The Unexpected Beauty of Divorce
This is my dog, Sheriff, who I haven’t seen in over four years. Why am I introducing you to Sheriff and what the heck does he have to do with the unexpected beauty of divorce? Well, it’s a little complicated…
In late 2014, my then-husband Drew* and I separated and divorced. It was horrible.
Part of what made it so horrible was all the overly simplistic and self-righteous shit people say about marriage and divorce (without thinking about the implications of their words)…
“Nobody wants to fight for their marriage anymore.” Translation: people who get divorced are lazy or weak.
“People have forgotten that love is a choice, not a feeling.” Translation: people who get divorced are selfish and too preoccupied with being "happy" in their relationship.
“It’s just so sad that no one takes their marriage vows seriously anymore.” Translation: people who get divorced are cavalier and untrustworthy.
At the time, boy oh boy, this kind of stuff really made me want to eat a grenade sandwich.
To be completely honest, the year and a half leading up to my divorce felt a lot like dragging myself, broken and bleeding and full of grief and self-doubt, through the bleakest and most desolate valley I have ever encountered.
It was like I had an ice cold hand clenching ever tighter around my heart. I was scared to death that my heart would be crushed under the pressure of that hand’s grip and that eventually I would really and truly break. And when the time came, my heart WAS crushed and I DID break, but the world didn’t end.
The painful months between filing and having our divorce finalized were full of total shit and piles of diamonds. I felt elated, relieved, discouraged, confident, liberated, disgusted, afraid, thankful, angry, lonely, hopeful, and overcome with a sadness so heavy that I thought I would suffocate under its weight.
But what I didn’t realize was that I was tilling the soil of my life so that all of the beautiful things I’d been wanting to plant could finally grow.

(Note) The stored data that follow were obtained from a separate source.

F9 -0.00593 0.01953 0.00808
F10 0.01715 0.00704 -0.00708
F11 -0.00960 -0.00520 0.00235
F12 0.00187 -0.01605 -0.00552
F13 0.00040 0.00023 -0.00023
F14 0.00221 0.00077 0.00177
F15 0.00044 -0.00236 -0.00134
F16 0.00032 -0.00023 0.00479
F17 -0.00196 -0.00335 0.00429
F18 -0.00501 0.00023 -0.00269
F19 -0.00117 0.00189 -0.00322
F20 0.00037 -0.00158 -0.00054
F21 -0.00149 -0.00654 0.00572
F22 -0.00065 -0.00243 -0.00118
F23 0.00574 -0.00061 -0.00043
F24 -0.00144 -0.00071 0.00119
F25 -0.00029 0.00123 -0.00110
F26 -0.00005 -0.00022 -0.00045
F27 0.00072 -0.00011 -0.00001
F28 0.00131 0.00058 -0.00136
F29 -0.00087 -0.00145 0.00021
F30 -0.00105 -0.00145 0.00054
F31 0.00034 -0.00048 -0.00040
F32 0.00037 0.00180 0.00329
F33 0.00063 -0.00046 -0.00040
F34 0.00507 0.00359 -0.00509
F35 0.00050 -0.00168 -0.00063
F36 -0.00399 0.00233 -0.00182
Ti1 0.00204 0.00609 -0.00484
Ti2 0.00302 -0.00090 -0.00484
Ti3 0.00111 -0.00097 -0.00033
Ti4 -0.00266 -0.00304 -0.00262
Ti5 -0.00321 -0.00300 0.00514
Ti6 0.00240 0.00160 0.00167
Co1 -0.00120 0.00044 0.00146
Sb1 -0.00097 -0.00570 -0.00256
Yb1 -0.00471 0.00527 0.00186
Au1 -0.00192 -0.00172 0.00206

F1 moved by 0.01500 0.00004 0.00008
F1 -0.05372 0.01992 -0.01920
F2 0.00152 -0.00024 0.00020
F3 0.00123 -0.00047 -0.00046
F4 0.00237 0.00587 0.00534
F5 -0.00072 0.00152 0.00211
F6 -0.00709 0.00466 -0.00007
F7 0.00090 0.00049 0.00393
F8 -0.00144 -0.00012 -0.00565
F9 -0.00596 0.01958 0.00841
F10 0.01711 0.00700 -0.00669
F11 -0.01005 -0.00557 0.00320
F12 0.00188 -0.01614 -0.00515
F13 0.00013 -0.00045 -0.00059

Here are some of those beautiful things…
(1) More days than not, I am deeply grateful to God/Spirit/the Universe for sending my ex-husband to me to teach me some really important lessons that I desperately needed to learn. Every part of me wishes that I could have learned them in some other way — a gentler and less heart-shattering way — but I am starting to understand that perhaps there was no other way but this way, no other path but this path.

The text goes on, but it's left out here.